Subscriptions with Negative Options



A negative option is when you’re automatically billed for something when you didn’t specifically say not to bill you. It’s a common practice that businesses use, and it often happens with free trial offers and subscriptions.


For example, you agree to try a box of products free for a month. After that month, you’re charged automatically for monthly shipments until you cancel. Or, you get a magazine subscription that renews automatically when it expires. These are negative options. Your silence is taken as consent to be charged.


The problem with negative options comes when the business doesn’t clearly explain that it will keep billing you unless you do something — or if the business makes it difficult or impossible for you to cancel.


Before you give your credit card for a free trial offer or subscription

  • Read all the details. See if the business will keep charging you unless you tell them to stop. If that’s not clear to you, assume it will. Why else would the business want your credit card?

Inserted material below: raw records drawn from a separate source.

Output of a DFT surrogate for real and hypothetical materials (not first-principles results).

| formula | space group | system | theory | remark | result |
|---|---|---|---|---|---|
| Ag2AcAlO4 | P-3m1 | Sn on Ac's site | ML-r2SCAN with HSE06 band edges | further charges may be stable | E(+/0) - E$_{VBM}$ 2.0 eV |
| Ag$_{3}$SSe | P$\bar{1}$ | - | ML-r²SCAN | - | estimated energy band gap 0.0 eV |
| Al$_{26}$GaP$_{27}$ | F$\bar{4}$3m | S-for-P substitution | an ML model of the study of a defect (r2SCAN, against HSE06's band edges) | further charges may be stable | formation energy of the defect with the Fermi level at mid-gap, under growth conditions that favour it -0.1 eV |
| CaCl$_{3}$NZn$_{2}$ | P4/mmm | - | ML-r2SCAN, without spin-orbit coupling, over all directions | - | electron band mass 0.4 mₑ |
| rhombohedral Ga$_{2}$O$_{3}$(0001) covered by rhombohedral CaCN$_{2}$(01$\bar{1}$2) | - | - | ML-r2SCAN+rVV10 with HSE06 band edges | - | valence band offset (film relative to the substrate) 1.7 eV |
| AtBr$_{3}$Sr$_{2}$ | R$\bar{3}$m | - | ML-r2SCAN+rVV10 | - | m$_{h}$* 1.4 mₑ |
| Ba$_{3}$Cs$_{2}$Cu$_{14}$Mo$_{2}$S$_{17}$ | P2$_{1}$/m | - | ML-r²SCAN | - | ΔH$_{f}$ -0.9 eV per atom |
| orthorhombic P(010) covered by cubic BaZrO$_{3}$(100) | - | - | ML-r2SCAN+rVV10 with HSE06 band edges | - | valence band offset (film relative to the substrate) -1.6 eV |
| SrRh2B2 | Fddd | - | ML-r²SCAN | - | ΔH$_{f}$ -0.6 eV per atom |
| Cu3Nb2N3S | Pc | - | ML-r²SCAN | - | ε$_{inf}$ 15 |
| Hf$_{13}$Ge$_{6}$Sb$_{22}$Se$_{59}$ glass (at.%) | - | - | ML-r2SCAN+rVV10 | a learned potential made the glass | formation energy -0.5 eV per atom |
| Nb$_{9}$Ni$_{3}$SiW(10$\bar{1}$1) surface | R$\bar{3}$m | - | ML-r²SCAN | - | electron work function 4.0 eV |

# Neural-network predictions (not simulated directly)

We ran an ML model of the study of adsorption in HSE06+D4 (starting from r2SCAN+rVV10's structures) on the (110) Mg32OSe31 surface (P-43m, no. 215) and found that its E_ads(S) from HSE06+D4 is -0.14 eV.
Formula; Space group; System; Functional; Remark; Result
orthorhombic Cr2P5Ir5O30; Pmmn; Cr_P + P_Cr antisite pair, charge: 0; ML-r2SCAN+U; -; formation energy of a pair of neighbouring anti-site defects 1.19 eV
amorphous SiO2/HfO2 with a mixed-oxide dipole layer (75% Ti, 25% P); -; -; ML-DFT (r2SCAN); "a learned potential made the glass; this method failed a lab check; the HfO2 is largely crystalline"; threshold voltage shift -0.207 V
tin in tungsten at 900 K; -; -; ML-DFT (r2SCAN); -; ΔG_seg at grain boundaries -1.51 eV
monoclinic LaY3Te6; P21/m; Y monovacancy; ML-DD-RSH-CAM; further charges may be stable; E(0/−1) - E_VBM 0.05 eV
| Crystal | Symmetry | System | Theory | κ_ph with boundary scattering for 100 nm grains [W/m·K] |
|---|---|---|---|---|
| PbMg7Mo16O32 | I-42m | at T = 300 K | ML-r2SCAN+U+rVV10 | 4.5 |
| GeSeO | P21/c | at T = 300 K | ML-r2SCAN+rVV10 | 1.59 |
| Al2O2Se | P-3m1 | at T = 300 K | ML-r²SCAN | 12.0 |
| Pb3ZrO5 | P-1 | at T = 300 K | ML-r²SCAN | 1.38 |
| Ge3Te2Se | P3m1 | at T = 300 K | ML-r2SCAN+rVV10 | 1.78 |
| La2CdS4 | I-42d | at T = 300 K | ML-r2SCAN+rVV10 | 1.05 |
| AgMg2AlS4 | I-42m | at T = 300 K | ML-r²SCAN | 2.14 |
| Bi2OS2 | Pnma | at T = 300 K | ML-r²SCAN | 1.24 |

Formula & Symmetry & Case & Theory & E$_{surf}$ [J m⁻²] \\
\hline
magnesium tantalum boride MgTaB$_{4}$ & P6/mmm, hexagonal & (10$\bar{1}$3) facet & ML-r2SCAN meta-GGA & 2.54 \\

Surrogate-model predictions.

With ML-r²SCAN, we obtain for Co$_4$MoZn$_5$ (P4/mmm, no. 123) a degree of spin polarisation at the Fermi energy of -10 %.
Machine-learning estimates for materials that may not exist

Calculations on C8H9CoNO6 [P-1, No. 2] with ML-evGW0 yield a predicted Eg of 3.8 eV.
Calculations on Ca4Y2GeS5 [P4/n, No. 85] with ML-HSE06 yield a predicted Eg of 0.4 eV.
With ML-HSE06, we obtain for K3OsTa2O9 [P-3m1, No. 164] a predicted Eg of 1.8 eV.
With ML-HSE06, we obtain for HfOs2 [P6_222, No. 180] a predicted Eg of 0.0 eV.
Calculations on Cs6Mo2O9 [Fm-3m] with ML-HSE06 yield a predicted Eg of 3.3 eV.
With ML-HSE06, we obtain for Na2CdSi2S6 [Cc, No. 9] a predicted Eg of 4.0 eV.
With ML-HSE06, we obtain for Li2CuVSe2S2 [Pmm2, No. 25] a predicted Eg of 1.9 eV.
With ML-HSE06, we obtain for Sr3V11Fe6Ni7O39 [P1, No. 1] a predicted Eg of 1.7 eV.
## two-layer Sb$_{2}$S$_{2}$O slab
ML-r2SCAN+rVV10 results
remark: this method failed a lab check
separation work: 0.35 J m-2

# Estimates from a network trained on simulations for known or invented materials

[ML-r2SCAN meta-GGA] a-Si–B–H (78 at.% Si, 7 at.% B and 15 at.% H, mass density 1.908 g cm⁻³) (remark: a learned potential made the glass): static k value = 13.2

  • Look for pre-checked boxes. Some businesses use these hoping you won’t notice that you’re agreeing to be billed later. Uncheck the box if you don’t agree with what it says.

  • Make sure you know how to cancel. Check the business’s website for an explanation on how to cancel. Businesses should make this easy for you. It’s the law. If it’s not clear to you how to cancel, walk away.


If you’re charged without your consent, and the company won’t refund your money, dispute the charge (also called a “chargeback”) with your credit or debit card company right away.